17 November 2010

Hyderabadi Mutton Biryani

(1). Basmati rice grams 500 (2). Black cumin tsp 1 (3). Boiled egg for decoration number 2 (4). Cashew nuts grams 50 (5). Coriander leaves bunch 1 (6). Curd cup 2 (7). Garam masala tbsp 2 (8). Garam masala powder tbsp 2 (9). Garlic and ginger pastE tbsp 2 (10). Golden fried sliced onions cup 2 (11). Green chilli number 3 (12). Lime juice number 2 (13). Meat tenderizer tsp 1 (14). Mint leaves bunch 1 (15). Mutton grams 1000 (16). Oil/Ghee tbsp 5 (17). Red chilli powder tbsp 1 (18). Rose Water tbsp 1 (19). Saffron/Colour pinch 1 (20). Salt to taste 1 (21). Turmeric powder pinch 1.

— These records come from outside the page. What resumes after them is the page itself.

Estimates, from a fitted model

ML-estimated volume per atom [Å³]:
AlMg3As3, 22.7
FeCaBaF7, 14.11
Mg7K3Li2 (Cmmm), 31.0
CaAs2Pd2O8, 13.70
Ga2Mn3Yb3Si, 19.85
SrSGa, 24.7
ScH3I2O8, 12.63
Zn0.81Mg0.19Se, 23.3
Li3Bi6IO10, 17.12
ZrHfSr2P4, 22.7
Cd3NdP3, 23.5
MoAg3, 16.62
Zr6NdBa2Cl17, 25.8
Cr0.7Te0.3, 16.89
SrCu2Hg2O4, 16.16
Er4W4Pt11, 17.12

crystal & space group & theory & result \\
\hline
KCrO2 & R-3m & ML-r2SCAN+U shifted to the HSE06 gap & refractive index at 589 nm (across c) 2.0 \\
Al$_2$GeSe & Pnn2, No. 34 & ML-r²SCAN & vibrational free energy (600 K) -124 meV/atom \\
Ce$_2$S$_5$Th & Pnma, No. 62 & ML-r2SCAN+rVV10 & electron density of states mass 0.9 m_e \\
CTa$_2$Te & P6$_3$/mmc, No. 194 & ML-r²SCAN & interband ε2 (2 eV) 17 \\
Machine-learning estimates.

K dissolved in Ir at 700 K
functional: ML-r²SCAN
segregation free energy at grain boundaries (ΔF_seg): -2.11 eV

Hg dissolved in Ag at 400 K
functional: ML-r²SCAN
segregation free energy at grain boundaries (ΔF_seg): -0.15 eV

Cl dissolved in Pd at 500 K
functional: ML-r²SCAN
segregation free energy at grain boundaries (ΔF_seg): -0.89 eV

Be dissolved in W at 600 K
functional: ML-r²SCAN
segregation free energy at grain boundaries (ΔF_seg): -1.86 eV

Mn dissolved in Ni at 800 K
functional: ML-r²SCAN
segregation free energy at grain boundaries (ΔF_seg): -0.21 eV

Ti in Cu at 700 K
functional: ML-r²SCAN
segregation free energy at grain boundaries (ΔF_seg): -0.43 eV

N in Ni at 500 K
functional: ML-r²SCAN
segregation free energy at grain boundaries (ΔF_seg): -0.89 eV

Sb dissolved in Co at 500 K
functional: ML-r²SCAN
segregation free energy at grain boundaries (ΔF_seg): -0.69 eV

Mn dissolved in Rh at 850 K
functional: ML-r²SCAN
segregation free energy at grain boundaries (ΔF_seg): -0.12 eV

F dissolved in Au at 800 K
functional: ML-r²SCAN
segregation free energy at grain boundaries (ΔF_seg): -0.43 eV

Ti in Co at 600 K
functional: ML-r²SCAN
segregation free energy at grain boundaries (ΔF_seg): -0.36 eV

N dissolved in Ru at 450 K
functional: ML-r²SCAN
segregation free energy at grain boundaries (ΔF_seg): -1.19 eV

Fry Onoin till red, keep it aside. Soak Basmati rice for 40 minutes, drain out water. Boil water, add oil, salt, garam masla powder. Cook 40% take out half of the rice, drain out water, let remaining rice cook 50%. Take mutton, add all the spices and curd, fried onion, meat tenderizer, marinate for 1 hour. In a thick buttom pan add maraniated mutton in the bottom and top it of with 40% cooked rice, add mint leaves, coriander leaves, fried onions. repeat the same for remaining 50% cooked rice, cover it tightly and cook for 30 min.